Start of Passage provided
The production process runs its secret course in public. Every-
one does his or her task on the conveyor belt, performing a
partial function without grasping the totality.
(Kracauer 1995: 78)
The only purpose of both capitalist production and its aesthetic
reflection of the mass ornament is self-augmentation. Their overrid-
ing purpose is to generate a surplus but whether one thinks of the
actual contributors to the productive process (the workers on the
assembly line or the Tiller Girls in formation) or consumers who
consume for the sake of consumption – all such groups suffer
alienation because they are participating in a process that is without
an autonomously rational end. To the extent that a rationale exists it
is the externally imposed (above their heads) requirements of
profit-driven Ratio.
The concept of Ratio is an inversion of the false concreteness that
characterizes traditional mythology. It represents a new form of myth
for highly technologized culture – the false abstractness of the
commodity fetish in the form of mediated signs to be circulated. As
previously mentioned, traditional myth is falsely concrete in the sense
that it plays an excessively determinative role within a society in
which people impute unwarranted beliefs into inanimate objects.
End of Passage provided
What is being asked:
Using the passage on capitalist production and the mass ornament, answer each of these questions briefly.
1. Where does everyone perform their task, according to the quotation from Kracauer?
2. What is the overriding purpose of capitalist production and its aesthetic reflection?
3. Of what is the concept of Ratio an inversion?
Start of Study material
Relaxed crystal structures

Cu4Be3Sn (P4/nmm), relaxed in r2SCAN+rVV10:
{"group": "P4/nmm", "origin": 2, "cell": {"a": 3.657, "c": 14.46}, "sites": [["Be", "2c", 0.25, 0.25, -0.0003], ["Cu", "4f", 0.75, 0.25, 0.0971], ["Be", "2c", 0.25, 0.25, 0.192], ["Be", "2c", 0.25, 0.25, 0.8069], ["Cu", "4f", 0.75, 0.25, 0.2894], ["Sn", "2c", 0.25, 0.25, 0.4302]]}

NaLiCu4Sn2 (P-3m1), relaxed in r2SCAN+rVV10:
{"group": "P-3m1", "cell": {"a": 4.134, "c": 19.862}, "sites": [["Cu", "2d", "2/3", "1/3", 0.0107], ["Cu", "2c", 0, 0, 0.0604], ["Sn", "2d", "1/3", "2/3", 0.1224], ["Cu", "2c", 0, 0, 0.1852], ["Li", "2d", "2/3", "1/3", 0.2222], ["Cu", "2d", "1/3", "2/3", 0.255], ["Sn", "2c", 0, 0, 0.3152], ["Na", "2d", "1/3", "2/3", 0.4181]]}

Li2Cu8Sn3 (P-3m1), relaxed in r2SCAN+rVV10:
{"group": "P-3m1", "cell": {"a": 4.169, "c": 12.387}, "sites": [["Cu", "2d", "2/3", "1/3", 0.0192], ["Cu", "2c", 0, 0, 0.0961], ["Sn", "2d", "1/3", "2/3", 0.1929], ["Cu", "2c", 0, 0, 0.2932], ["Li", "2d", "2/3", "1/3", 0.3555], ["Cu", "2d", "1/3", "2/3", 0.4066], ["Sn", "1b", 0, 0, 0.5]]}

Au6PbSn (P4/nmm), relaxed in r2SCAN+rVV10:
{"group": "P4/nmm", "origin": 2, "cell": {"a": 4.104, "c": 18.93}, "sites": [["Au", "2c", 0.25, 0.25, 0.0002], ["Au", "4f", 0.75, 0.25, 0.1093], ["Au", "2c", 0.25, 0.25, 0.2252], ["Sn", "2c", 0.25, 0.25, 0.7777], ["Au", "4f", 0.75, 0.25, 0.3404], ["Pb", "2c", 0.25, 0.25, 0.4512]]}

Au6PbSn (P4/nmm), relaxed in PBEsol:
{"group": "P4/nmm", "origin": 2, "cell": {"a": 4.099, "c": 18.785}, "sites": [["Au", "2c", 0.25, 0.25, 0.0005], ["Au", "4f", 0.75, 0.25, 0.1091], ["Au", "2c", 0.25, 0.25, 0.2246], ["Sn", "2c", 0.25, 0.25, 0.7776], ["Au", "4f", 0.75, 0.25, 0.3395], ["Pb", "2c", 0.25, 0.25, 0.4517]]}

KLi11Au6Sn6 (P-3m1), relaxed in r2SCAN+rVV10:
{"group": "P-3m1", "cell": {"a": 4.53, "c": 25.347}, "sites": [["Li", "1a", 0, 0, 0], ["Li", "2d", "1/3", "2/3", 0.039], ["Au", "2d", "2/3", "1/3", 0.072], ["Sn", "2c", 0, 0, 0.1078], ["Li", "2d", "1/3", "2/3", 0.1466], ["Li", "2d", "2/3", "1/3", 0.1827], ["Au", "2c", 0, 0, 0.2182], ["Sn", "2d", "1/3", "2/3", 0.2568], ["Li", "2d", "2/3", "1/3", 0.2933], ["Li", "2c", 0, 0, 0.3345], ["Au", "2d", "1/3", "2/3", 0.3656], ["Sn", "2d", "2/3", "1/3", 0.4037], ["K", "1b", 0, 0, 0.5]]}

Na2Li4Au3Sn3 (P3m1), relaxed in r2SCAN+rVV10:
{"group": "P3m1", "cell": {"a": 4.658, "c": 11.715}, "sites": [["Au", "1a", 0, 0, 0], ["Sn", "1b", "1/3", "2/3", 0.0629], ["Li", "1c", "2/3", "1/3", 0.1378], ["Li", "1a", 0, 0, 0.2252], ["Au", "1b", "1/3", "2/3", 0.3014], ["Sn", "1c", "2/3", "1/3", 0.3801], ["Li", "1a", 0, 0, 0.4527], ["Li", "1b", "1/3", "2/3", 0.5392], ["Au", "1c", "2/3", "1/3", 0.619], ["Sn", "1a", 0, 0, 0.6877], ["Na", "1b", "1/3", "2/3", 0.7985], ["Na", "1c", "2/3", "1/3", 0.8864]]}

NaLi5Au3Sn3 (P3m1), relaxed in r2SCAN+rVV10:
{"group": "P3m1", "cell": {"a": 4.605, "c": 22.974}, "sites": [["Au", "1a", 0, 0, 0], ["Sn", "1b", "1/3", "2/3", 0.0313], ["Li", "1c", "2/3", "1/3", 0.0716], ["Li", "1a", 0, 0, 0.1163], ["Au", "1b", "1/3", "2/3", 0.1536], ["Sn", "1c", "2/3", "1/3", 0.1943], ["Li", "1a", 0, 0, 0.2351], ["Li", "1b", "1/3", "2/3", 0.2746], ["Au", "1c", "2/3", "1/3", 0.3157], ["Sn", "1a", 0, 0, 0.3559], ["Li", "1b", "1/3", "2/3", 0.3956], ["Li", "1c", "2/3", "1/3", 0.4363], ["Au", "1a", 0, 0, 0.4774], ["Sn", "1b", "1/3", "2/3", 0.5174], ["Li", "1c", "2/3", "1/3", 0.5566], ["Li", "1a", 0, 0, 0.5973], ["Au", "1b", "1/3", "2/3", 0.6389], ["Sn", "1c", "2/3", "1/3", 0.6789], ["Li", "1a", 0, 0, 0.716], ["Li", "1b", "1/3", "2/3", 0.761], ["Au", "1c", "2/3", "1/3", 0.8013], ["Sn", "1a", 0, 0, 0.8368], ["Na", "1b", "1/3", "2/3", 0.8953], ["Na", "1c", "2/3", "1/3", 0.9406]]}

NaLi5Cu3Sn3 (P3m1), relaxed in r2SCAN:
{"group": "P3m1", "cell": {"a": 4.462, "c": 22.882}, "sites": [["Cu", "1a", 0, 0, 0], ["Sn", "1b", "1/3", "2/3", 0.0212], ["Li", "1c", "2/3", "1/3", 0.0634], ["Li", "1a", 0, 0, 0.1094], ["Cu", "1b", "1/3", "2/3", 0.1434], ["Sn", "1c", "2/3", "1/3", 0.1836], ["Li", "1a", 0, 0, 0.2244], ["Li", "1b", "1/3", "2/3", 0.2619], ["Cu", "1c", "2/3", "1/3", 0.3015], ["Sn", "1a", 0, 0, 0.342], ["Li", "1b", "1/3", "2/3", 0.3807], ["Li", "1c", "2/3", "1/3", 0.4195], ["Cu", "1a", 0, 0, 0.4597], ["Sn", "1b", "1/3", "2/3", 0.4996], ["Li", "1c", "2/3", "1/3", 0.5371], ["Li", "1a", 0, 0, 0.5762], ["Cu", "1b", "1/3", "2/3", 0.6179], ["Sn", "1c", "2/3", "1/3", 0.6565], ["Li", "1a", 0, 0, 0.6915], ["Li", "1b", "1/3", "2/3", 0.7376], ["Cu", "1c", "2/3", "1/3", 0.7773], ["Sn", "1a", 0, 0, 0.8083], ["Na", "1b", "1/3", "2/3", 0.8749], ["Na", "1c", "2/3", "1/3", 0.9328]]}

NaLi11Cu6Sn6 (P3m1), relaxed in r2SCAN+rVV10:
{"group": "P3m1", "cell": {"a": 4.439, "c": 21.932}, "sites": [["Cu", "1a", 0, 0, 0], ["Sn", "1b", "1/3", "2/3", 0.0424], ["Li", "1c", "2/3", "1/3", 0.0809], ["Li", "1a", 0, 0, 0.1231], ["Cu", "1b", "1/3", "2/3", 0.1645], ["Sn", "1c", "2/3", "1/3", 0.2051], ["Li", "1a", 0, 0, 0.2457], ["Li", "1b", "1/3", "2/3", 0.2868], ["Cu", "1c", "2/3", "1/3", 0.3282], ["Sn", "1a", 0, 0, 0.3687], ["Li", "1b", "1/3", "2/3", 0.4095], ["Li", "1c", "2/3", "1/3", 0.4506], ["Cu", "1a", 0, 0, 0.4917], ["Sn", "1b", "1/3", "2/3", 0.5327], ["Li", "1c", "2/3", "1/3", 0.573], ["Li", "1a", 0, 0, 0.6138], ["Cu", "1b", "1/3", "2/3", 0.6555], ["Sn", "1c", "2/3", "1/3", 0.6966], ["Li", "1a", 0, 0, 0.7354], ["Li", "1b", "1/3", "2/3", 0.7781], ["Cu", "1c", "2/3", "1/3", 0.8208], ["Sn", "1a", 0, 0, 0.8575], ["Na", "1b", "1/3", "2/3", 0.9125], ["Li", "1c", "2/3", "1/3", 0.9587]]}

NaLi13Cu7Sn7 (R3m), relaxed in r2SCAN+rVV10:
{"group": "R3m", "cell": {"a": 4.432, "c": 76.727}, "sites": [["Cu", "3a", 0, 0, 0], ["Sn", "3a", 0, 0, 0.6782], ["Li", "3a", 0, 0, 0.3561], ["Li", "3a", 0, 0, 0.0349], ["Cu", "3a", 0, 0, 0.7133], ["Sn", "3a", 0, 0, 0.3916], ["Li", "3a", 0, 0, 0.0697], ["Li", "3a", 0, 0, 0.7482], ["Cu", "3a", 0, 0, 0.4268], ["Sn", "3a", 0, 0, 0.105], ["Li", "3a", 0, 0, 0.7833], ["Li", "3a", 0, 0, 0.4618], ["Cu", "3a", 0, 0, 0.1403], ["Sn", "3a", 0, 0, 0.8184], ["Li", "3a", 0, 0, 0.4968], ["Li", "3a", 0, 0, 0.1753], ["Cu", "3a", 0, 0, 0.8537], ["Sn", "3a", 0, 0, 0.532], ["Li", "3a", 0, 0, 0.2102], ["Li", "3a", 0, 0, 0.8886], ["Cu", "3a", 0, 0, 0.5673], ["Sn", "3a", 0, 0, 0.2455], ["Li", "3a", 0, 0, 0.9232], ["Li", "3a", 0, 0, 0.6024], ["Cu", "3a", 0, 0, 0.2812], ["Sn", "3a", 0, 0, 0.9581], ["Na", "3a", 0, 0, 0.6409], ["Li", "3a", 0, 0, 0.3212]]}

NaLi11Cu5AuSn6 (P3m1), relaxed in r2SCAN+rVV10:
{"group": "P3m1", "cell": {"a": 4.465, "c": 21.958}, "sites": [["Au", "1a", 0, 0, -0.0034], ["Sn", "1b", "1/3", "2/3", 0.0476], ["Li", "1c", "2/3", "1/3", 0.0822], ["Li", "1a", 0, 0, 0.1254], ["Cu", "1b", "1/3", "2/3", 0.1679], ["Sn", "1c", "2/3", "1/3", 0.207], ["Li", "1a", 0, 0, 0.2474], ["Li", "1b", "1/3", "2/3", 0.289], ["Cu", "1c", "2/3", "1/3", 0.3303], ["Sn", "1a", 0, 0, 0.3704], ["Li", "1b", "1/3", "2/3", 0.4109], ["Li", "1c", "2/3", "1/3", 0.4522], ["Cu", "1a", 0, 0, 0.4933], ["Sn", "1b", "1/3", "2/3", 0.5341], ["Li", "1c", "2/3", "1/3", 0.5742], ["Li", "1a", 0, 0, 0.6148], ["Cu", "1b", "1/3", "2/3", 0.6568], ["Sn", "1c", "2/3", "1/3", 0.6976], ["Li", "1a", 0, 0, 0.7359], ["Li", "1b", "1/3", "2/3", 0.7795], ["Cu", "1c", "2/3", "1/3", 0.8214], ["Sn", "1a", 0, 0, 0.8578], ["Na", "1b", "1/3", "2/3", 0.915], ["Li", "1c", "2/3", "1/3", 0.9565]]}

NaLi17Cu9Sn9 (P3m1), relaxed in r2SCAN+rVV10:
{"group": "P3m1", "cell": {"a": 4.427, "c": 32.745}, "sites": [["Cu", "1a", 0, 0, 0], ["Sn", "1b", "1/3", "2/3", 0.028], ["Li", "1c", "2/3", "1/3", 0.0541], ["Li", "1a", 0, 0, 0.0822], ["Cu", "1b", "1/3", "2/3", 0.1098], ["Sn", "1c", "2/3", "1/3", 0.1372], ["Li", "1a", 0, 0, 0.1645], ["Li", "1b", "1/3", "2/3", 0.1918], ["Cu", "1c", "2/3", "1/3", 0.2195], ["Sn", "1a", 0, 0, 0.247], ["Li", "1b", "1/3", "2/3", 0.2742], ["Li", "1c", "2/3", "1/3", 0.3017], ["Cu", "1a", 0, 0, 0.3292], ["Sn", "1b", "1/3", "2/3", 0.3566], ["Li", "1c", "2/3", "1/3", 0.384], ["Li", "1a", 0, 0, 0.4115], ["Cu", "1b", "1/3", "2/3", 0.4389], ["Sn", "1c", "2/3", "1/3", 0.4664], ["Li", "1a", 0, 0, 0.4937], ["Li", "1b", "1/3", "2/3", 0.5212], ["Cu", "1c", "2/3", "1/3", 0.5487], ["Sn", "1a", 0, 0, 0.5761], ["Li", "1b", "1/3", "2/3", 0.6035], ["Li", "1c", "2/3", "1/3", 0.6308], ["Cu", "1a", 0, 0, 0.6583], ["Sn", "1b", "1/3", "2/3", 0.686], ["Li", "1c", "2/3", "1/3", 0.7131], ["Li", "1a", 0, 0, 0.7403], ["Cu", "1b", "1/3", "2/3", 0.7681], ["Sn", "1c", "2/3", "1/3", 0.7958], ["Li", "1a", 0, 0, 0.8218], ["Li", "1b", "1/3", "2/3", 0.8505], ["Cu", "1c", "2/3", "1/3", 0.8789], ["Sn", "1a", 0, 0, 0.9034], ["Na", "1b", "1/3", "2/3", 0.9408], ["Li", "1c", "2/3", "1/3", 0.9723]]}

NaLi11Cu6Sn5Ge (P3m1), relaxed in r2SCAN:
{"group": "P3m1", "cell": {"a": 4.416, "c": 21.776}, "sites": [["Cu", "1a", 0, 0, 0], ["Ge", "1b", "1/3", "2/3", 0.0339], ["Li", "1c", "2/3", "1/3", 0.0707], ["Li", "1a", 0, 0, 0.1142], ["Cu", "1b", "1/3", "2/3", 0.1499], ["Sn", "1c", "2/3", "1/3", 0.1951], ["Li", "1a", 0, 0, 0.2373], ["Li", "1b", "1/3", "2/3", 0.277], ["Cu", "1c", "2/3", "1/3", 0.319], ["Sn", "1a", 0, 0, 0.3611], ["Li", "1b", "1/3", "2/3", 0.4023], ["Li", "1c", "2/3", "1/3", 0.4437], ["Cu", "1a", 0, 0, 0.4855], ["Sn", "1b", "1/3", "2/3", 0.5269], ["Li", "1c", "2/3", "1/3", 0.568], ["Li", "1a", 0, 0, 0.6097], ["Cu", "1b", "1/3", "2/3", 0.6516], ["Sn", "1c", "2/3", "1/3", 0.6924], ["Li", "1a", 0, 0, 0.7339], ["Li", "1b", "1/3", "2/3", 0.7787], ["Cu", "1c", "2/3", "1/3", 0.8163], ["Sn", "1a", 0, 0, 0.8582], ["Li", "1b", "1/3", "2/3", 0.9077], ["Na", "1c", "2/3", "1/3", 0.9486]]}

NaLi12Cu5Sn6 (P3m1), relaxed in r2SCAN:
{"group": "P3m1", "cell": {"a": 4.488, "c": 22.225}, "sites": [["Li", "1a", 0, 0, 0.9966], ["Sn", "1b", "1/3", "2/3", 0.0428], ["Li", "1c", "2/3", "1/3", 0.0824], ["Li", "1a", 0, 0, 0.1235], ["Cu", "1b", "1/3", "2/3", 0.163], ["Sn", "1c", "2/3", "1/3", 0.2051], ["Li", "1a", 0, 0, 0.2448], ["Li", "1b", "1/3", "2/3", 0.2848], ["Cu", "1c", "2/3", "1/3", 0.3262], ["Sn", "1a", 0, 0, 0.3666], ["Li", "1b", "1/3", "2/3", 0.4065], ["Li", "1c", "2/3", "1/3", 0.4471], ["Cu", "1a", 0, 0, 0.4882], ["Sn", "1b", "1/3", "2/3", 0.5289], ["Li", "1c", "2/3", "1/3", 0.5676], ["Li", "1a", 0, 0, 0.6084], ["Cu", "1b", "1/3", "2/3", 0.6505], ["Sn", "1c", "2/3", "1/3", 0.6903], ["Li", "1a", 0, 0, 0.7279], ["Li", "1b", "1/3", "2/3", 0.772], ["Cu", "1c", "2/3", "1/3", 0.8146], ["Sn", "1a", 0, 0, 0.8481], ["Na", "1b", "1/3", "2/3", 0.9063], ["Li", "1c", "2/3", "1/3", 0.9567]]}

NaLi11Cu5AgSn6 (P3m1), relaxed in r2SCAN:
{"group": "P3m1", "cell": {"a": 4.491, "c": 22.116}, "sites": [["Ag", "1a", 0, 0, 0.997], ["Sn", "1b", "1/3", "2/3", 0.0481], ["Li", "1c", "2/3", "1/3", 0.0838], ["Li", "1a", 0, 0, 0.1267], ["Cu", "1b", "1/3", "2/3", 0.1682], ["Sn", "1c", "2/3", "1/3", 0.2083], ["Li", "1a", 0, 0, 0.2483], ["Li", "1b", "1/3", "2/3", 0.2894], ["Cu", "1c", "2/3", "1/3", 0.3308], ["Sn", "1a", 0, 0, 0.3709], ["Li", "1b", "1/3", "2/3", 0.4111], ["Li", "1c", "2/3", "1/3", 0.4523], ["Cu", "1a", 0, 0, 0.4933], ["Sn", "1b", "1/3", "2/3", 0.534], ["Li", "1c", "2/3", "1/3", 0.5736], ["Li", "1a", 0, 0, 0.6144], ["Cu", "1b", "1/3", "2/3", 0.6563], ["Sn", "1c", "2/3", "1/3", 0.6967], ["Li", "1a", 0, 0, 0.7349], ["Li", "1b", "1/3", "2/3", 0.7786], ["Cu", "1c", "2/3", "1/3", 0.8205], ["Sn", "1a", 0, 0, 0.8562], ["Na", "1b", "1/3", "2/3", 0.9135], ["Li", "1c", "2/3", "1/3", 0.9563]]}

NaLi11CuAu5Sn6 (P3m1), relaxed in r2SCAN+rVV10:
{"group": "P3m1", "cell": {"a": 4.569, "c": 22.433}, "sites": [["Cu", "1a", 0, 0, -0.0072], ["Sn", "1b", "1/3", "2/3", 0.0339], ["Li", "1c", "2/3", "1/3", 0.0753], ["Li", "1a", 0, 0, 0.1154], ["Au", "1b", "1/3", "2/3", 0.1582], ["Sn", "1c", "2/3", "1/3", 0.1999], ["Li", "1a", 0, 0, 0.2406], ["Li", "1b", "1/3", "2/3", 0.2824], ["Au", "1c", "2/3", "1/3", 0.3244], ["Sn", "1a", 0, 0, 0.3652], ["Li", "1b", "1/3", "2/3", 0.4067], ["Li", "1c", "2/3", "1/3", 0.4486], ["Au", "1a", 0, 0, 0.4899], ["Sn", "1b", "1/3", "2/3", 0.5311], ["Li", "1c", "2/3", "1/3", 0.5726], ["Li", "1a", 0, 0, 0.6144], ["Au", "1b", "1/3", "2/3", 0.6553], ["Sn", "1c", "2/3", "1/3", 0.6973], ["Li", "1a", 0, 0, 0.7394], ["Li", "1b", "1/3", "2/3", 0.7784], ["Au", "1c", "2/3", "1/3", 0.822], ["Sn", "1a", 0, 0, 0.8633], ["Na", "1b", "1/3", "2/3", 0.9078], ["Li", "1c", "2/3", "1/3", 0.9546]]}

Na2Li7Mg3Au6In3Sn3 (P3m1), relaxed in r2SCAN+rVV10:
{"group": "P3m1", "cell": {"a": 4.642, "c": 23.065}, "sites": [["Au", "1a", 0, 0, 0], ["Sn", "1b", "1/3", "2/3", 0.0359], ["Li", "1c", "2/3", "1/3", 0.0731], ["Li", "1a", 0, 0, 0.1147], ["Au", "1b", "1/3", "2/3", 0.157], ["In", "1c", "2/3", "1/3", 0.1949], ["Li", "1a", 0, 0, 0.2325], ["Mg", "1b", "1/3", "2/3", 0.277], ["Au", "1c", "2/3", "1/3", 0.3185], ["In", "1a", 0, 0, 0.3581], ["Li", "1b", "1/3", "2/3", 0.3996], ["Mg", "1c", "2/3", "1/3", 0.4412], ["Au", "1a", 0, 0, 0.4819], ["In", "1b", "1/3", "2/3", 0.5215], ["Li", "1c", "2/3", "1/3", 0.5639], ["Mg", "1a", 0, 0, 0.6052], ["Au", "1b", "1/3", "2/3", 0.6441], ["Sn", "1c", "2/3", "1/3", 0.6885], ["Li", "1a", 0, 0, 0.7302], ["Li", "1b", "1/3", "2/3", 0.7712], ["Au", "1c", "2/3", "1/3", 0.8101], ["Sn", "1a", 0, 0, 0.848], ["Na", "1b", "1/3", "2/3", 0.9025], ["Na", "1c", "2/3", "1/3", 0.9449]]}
End of Study material
Result of this exercise:
1. On the conveyor belt.
2. To generate a surplus.
3. The false concreteness that characterizes traditional mythology.